Give back the data below exactly as it was given.

_AVAILABLE DATA_
━━━━
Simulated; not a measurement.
{"formula": "BaCu3Rh4O12", "space_group": "Im-3", "property": "magnetic ground state among collinear orders", "method": {"name": "r²SCAN+U (U = 3 eV on Cu)", "program": "dft", "known_error": "It can choose the wrong order, or give one to a crystal that really has none, and on three antiferromagnets of divalent Cu in our tests, r²SCAN with a U made the strongest coupling 1.3 to 1.9 times the measured one. Its competing phases and elements may have used any of our builds. Put on one zero, their energies agreed within 0.13 meV per atom in nine of ten, but about one magnetic run in fifty ended in another state."}, "notes": ["The moments are spins alone, and a site's is that within a sphere whose radius is about 0.4 of its atom's shortest bond. That holds only a third to three quarters of a 4d or 5d ion's spin."], "caution": "Some of these results are doubtful; see the notes after them.", "values": {"magnetic_order": "ferromagnetic", "kind_of_order_is_decided_in_this_method": true, "net_moment_μB_per_formula_unit": 7.0, "magnetisation_T": 0.39, "site_moments_μB": {"Cu": 0.65, "Rh": 0.48, "O": 0.22}, "spin_polarisation_at_fermi_level_percent": -85, "whole_band_gap_of_the_insulating_spin_eV": 0.97, "list_of_orders": [{"order": "parallel spins", "energy_meV_per_magnetic_atom": 0}, {"order": "spins opposed in 1/3 of the Cu–Rh pairs at 3.25 Å, 2/3 of the Cu–Cu pairs at 3.76 Å and none of the Rh–Rh pairs at 3.76 Å", "energy_meV_per_magnetic_atom": 8.6}, {"order": "spins opposed in 1/4 of the Cu–Rh pairs at 3.25 Å, 1/3 of the Cu–Cu pairs at 3.76 Å and 1/3 of the Rh–Rh pairs at 3.76 Å", "energy_meV_per_magnetic_atom": 18.6}, {"order": "Cu opposed to Rh (spins opposed in all of the Cu–Rh pairs at 3.25 Å, none of the Cu–Cu pairs at 3.76 Å and none of the Rh–Rh pairs at 3.76 Å) (0.4 μB on Rh)", "energy_meV_per_magnetic_atom": 22}]}, "structure": {"cell": {"a": 7.511}, "sites": [["Ba", "2a", 0, 0, 0], ["Cu", "6b", 0, 0.5, 0.5], ["Rh", "8c", 0.25, 0.25, 0.25], ["O", "24g", 0, 0.1813, 0.3142]], "relaxed_in": "r²SCAN+U (U = 3 eV on Cu)", "starting_structure": "a calculated one from the Alexandria database"}, "ground_state": {"method": "r²SCAN+U", "program": "dft", "energy_above_hull_meV_per_atom": 56}, "notes_on_the_results": {"notes": ["By their coarse meshes of k-points, the list's energies can be several meV off.", "The polarisation is averaged over about 0.1 eV, and is negative since it favours the minority spin.", "This is the lowest state found from ten collinear starts. The list's distances and energies, per Cu or Rh atom, are from rougher runs with fewer k-points, on the structure relaxed from parallel spins. With the two compared states relaxed and with the full k-points, the best other state lies 5.8 meV per Cu or Rh atom higher. The list leaves out further states, from +29 up.", "The Rh ions lie on a symmetry axis and, by a rough count from the net moment, may have their d level partly filled, and no run started from a Jahn–Teller distortion that alternates from ion to ion. So r²SCAN+U could have missed a gap that needs such a distortion, or an order of the orbitals or charges.", "The electrons with a U may settle in several states, and this is the lowest that a search found in this cell.", "It is a half-metal, with its gap in the majority spin. The polarisation's average reaches an edge of that gap, so the polarisation isn't a half-metal's 100% in the other spin, and the crystal may only be near one.", "The crystal comes out as a metal with its U, which suits insulators: a U favours moments, and an order of charges or orbitals that would open a gap can be missed.", "The ground state leaves out spin–orbit coupling, which is strong on Rh, and can change or remove the moments, and with them the order and any gap."]}}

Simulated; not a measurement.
{"formula": "Co2Pd4As3", "space_group": "Amm2", "property": "plasma frequency and Fermi velocity", "method": {"name": "r²SCAN", "program": "The DFT code and BoltzTraP2 26.3.1", "known_error": "In our tests on 28 metals, its plasma frequencies missed the measured ones by 13% in the median and were mostly too high, most of all in the magnets Fe and FeSn, at 1.7 and 2.6 times the measured."}, "notes": ["BoltzTraP2 interpolated the bands from 265 irreducible k-points. The sums over the Fermi surface are at 300 K, without spin–orbit coupling. The plasma frequency is Drude's, unscreened. All electrons are taken to have one mean free path λ, which isn't calculated. Correlations that make electrons heavier are left out.", "The remaining notes are on the crystal's structure and ground state.", "r²SCAN puts the magnetic metals Cr, Fe and Co too low in energy beside many of their compounds, so one that has been made can seem unstable, most of all where that element is among its competing phases."], "values": {"plasma_frequency_eV": 3.23, "rms_fermi_velocity_1e5_m_per_s": 4.21, "resistivity_times_mean_free_path_1e-16_ohm_m2": 21.3, "lowest_plasma_frequency_eV": 2.32, "highest_plasma_frequency_eV": 3.75, "resistivity_times_mean_free_path_along_best_axis_1e-16_ohm_m2": 15.4, "resistivity_times_mean_free_path_along_worst_axis_1e-16_ohm_m2": 39.2}, "structure": {"cell": {"a": 3.687, "b": 10.706, "c": 6.424}, "sites": [["Co", "4d", 0, 0.1291, 0], ["Pd", "2a", 0, 0, 0.3891], ["Pd", "2b", 0.5, 0, 0.7251], ["Pd", "4e", 0.5, 0.1994, 0.3347], ["As", "2b", 0.5, 0, 0.1056], ["As", "4d", 0, 0.1751, 0.6469]], "relaxed_in": "r²SCAN", "starting_structure": "a calculated one, made by putting other elements into a structure from the Materials Project or the Crystallography Open Database and relaxing it with the learned potential PET-OMat"}, "ground_state": {"method": "r²SCAN", "program": "dft", "energy_above_hull_meV_per_atom": 49, "magnetic_order": "none"}, "notes_on_the_results": {"notes": ["The plasma frequency is 3.75 eV along c, 3.44 along b and 2.32 along a, with a root mean square of 3.23. On their own k-mesh, these sums have 0.32 states per eV and atom at the Fermi level.", "The resistivity times λ is 15.4 × 10⁻¹⁶ Ω m² along c, 19.8 along b and 39.2 along a, with a harmonic mean of 21.3."]}, "run_times": {"this_property": ["r²SCAN single point with band energies (9 atoms, 336 k-points, bands at 100 k-points): 29 s on 4 vCPUs (AMD EPYC).", "r²SCAN single point with band energies, 2 runs (9 atoms, 336 k-points): 21 s (bands at 265 k-points) and 23 s (bands at 320 k-points) on 16 vCPUs (AMD EPYC).", "BoltzTraP2, band interpolation and Boltzmann transport, 2 runs (9 atoms, 6 bands): 4 s (100 irreducible k-points) and 4 s (265 irreducible k-points) on 4 vCPUs (AMD EPYC).", "Together these used 14 vCPU-minutes."]}}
━━━━
_SOLUTION TO THE EXERCISE_
Simulated; not a measurement.
{"formula": "BaCu3Rh4O12", "space_group": "Im-3", "property": "magnetic ground state among collinear orders", "method": {"name": "r²SCAN+U (U = 3 eV on Cu)", "program": "dft", "known_error": "It can choose the wrong order, or give one to a crystal that really has none, and on three antiferromagnets of divalent Cu in our tests, r²SCAN with a U made the strongest coupling 1.3 to 1.9 times the measured one. Its competing phases and elements may have used any of our builds. Put on one zero, their energies agreed within 0.13 meV per atom in nine of ten, but about one magnetic run in fifty ended in another state."}, "notes": ["The moments are spins alone, and a site's is that within a sphere whose radius is about 0.4 of its atom's shortest bond. That holds only a third to three quarters of a 4d or 5d ion's spin."], "caution": "Some of these results are doubtful; see the notes after them.", "values": {"magnetic_order": "ferromagnetic", "kind_of_order_is_decided_in_this_method": true, "net_moment_μB_per_formula_unit": 7.0, "magnetisation_T": 0.39, "site_moments_μB": {"Cu": 0.65, "Rh": 0.48, "O": 0.22}, "spin_polarisation_at_fermi_level_percent": -85, "whole_band_gap_of_the_insulating_spin_eV": 0.97, "list_of_orders": [{"order": "parallel spins", "energy_meV_per_magnetic_atom": 0}, {"order": "spins opposed in 1/3 of the Cu–Rh pairs at 3.25 Å, 2/3 of the Cu–Cu pairs at 3.76 Å and none of the Rh–Rh pairs at 3.76 Å", "energy_meV_per_magnetic_atom": 8.6}, {"order": "spins opposed in 1/4 of the Cu–Rh pairs at 3.25 Å, 1/3 of the Cu–Cu pairs at 3.76 Å and 1/3 of the Rh–Rh pairs at 3.76 Å", "energy_meV_per_magnetic_atom": 18.6}, {"order": "Cu opposed to Rh (spins opposed in all of the Cu–Rh pairs at 3.25 Å, none of the Cu–Cu pairs at 3.76 Å and none of the Rh–Rh pairs at 3.76 Å) (0.4 μB on Rh)", "energy_meV_per_magnetic_atom": 22}]}, "structure": {"cell": {"a": 7.511}, "sites": [["Ba", "2a", 0, 0, 0], ["Cu", "6b", 0, 0.5, 0.5], ["Rh", "8c", 0.25, 0.25, 0.25], ["O", "24g", 0, 0.1813, 0.3142]], "relaxed_in": "r²SCAN+U (U = 3 eV on Cu)", "starting_structure": "a calculated one from the Alexandria database"}, "ground_state": {"method": "r²SCAN+U", "program": "dft", "energy_above_hull_meV_per_atom": 56}, "notes_on_the_results": {"notes": ["By their coarse meshes of k-points, the list's energies can be several meV off.", "The polarisation is averaged over about 0.1 eV, and is negative since it favours the minority spin.", "This is the lowest state found from ten collinear starts. The list's distances and energies, per Cu or Rh atom, are from rougher runs with fewer k-points, on the structure relaxed from parallel spins. With the two compared states relaxed and with the full k-points, the best other state lies 5.8 meV per Cu or Rh atom higher. The list leaves out further states, from +29 up.", "The Rh ions lie on a symmetry axis and, by a rough count from the net moment, may have their d level partly filled, and no run started from a Jahn–Teller distortion that alternates from ion to ion. So r²SCAN+U could have missed a gap that needs such a distortion, or an order of the orbitals or charges.", "The electrons with a U may settle in several states, and this is the lowest that a search found in this cell.", "It is a half-metal, with its gap in the majority spin. The polarisation's average reaches an edge of that gap, so the polarisation isn't a half-metal's 100% in the other spin, and the crystal may only be near one.", "The crystal comes out as a metal with its U, which suits insulators: a U favours moments, and an order of charges or orbitals that would open a gap can be missed.", "The ground state leaves out spin–orbit coupling, which is strong on Rh, and can change or remove the moments, and with them the order and any gap."]}}

Simulated; not a measurement.
{"formula": "Co2Pd4As3", "space_group": "Amm2", "property": "plasma frequency and Fermi velocity", "method": {"name": "r²SCAN", "program": "The DFT code and BoltzTraP2 26.3.1", "known_error": "In our tests on 28 metals, its plasma frequencies missed the measured ones by 13% in the median and were mostly too high, most of all in the magnets Fe and FeSn, at 1.7 and 2.6 times the measured."}, "notes": ["BoltzTraP2 interpolated the bands from 265 irreducible k-points. The sums over the Fermi surface are at 300 K, without spin–orbit coupling. The plasma frequency is Drude's, unscreened. All electrons are taken to have one mean free path λ, which isn't calculated. Correlations that make electrons heavier are left out.", "The remaining notes are on the crystal's structure and ground state.", "r²SCAN puts the magnetic metals Cr, Fe and Co too low in energy beside many of their compounds, so one that has been made can seem unstable, most of all where that element is among its competing phases."], "values": {"plasma_frequency_eV": 3.23, "rms_fermi_velocity_1e5_m_per_s": 4.21, "resistivity_times_mean_free_path_1e-16_ohm_m2": 21.3, "lowest_plasma_frequency_eV": 2.32, "highest_plasma_frequency_eV": 3.75, "resistivity_times_mean_free_path_along_best_axis_1e-16_ohm_m2": 15.4, "resistivity_times_mean_free_path_along_worst_axis_1e-16_ohm_m2": 39.2}, "structure": {"cell": {"a": 3.687, "b": 10.706, "c": 6.424}, "sites": [["Co", "4d", 0, 0.1291, 0], ["Pd", "2a", 0, 0, 0.3891], ["Pd", "2b", 0.5, 0, 0.7251], ["Pd", "4e", 0.5, 0.1994, 0.3347], ["As", "2b", 0.5, 0, 0.1056], ["As", "4d", 0, 0.1751, 0.6469]], "relaxed_in": "r²SCAN", "starting_structure": "a calculated one, made by putting other elements into a structure from the Materials Project or the Crystallography Open Database and relaxing it with the learned potential PET-OMat"}, "ground_state": {"method": "r²SCAN", "program": "dft", "energy_above_hull_meV_per_atom": 49, "magnetic_order": "none"}, "notes_on_the_results": {"notes": ["The plasma frequency is 3.75 eV along c, 3.44 along b and 2.32 along a, with a root mean square of 3.23. On their own k-mesh, these sums have 0.32 states per eV and atom at the Fermi level.", "The resistivity times λ is 15.4 × 10⁻¹⁶ Ω m² along c, 19.8 along b and 39.2 along a, with a harmonic mean of 21.3."]}, "run_times": {"this_property": ["r²SCAN single point with band energies (9 atoms, 336 k-points, bands at 100 k-points): 29 s on 4 vCPUs (AMD EPYC).", "r²SCAN single point with band energies, 2 runs (9 atoms, 336 k-points): 21 s (bands at 265 k-points) and 23 s (bands at 320 k-points) on 16 vCPUs (AMD EPYC).", "BoltzTraP2, band interpolation and Boltzmann transport, 2 runs (9 atoms, 6 bands): 4 s (100 irreducible k-points) and 4 s (265 irreducible k-points) on 4 vCPUs (AMD EPYC).", "Together these used 14 vCPU-minutes."]}}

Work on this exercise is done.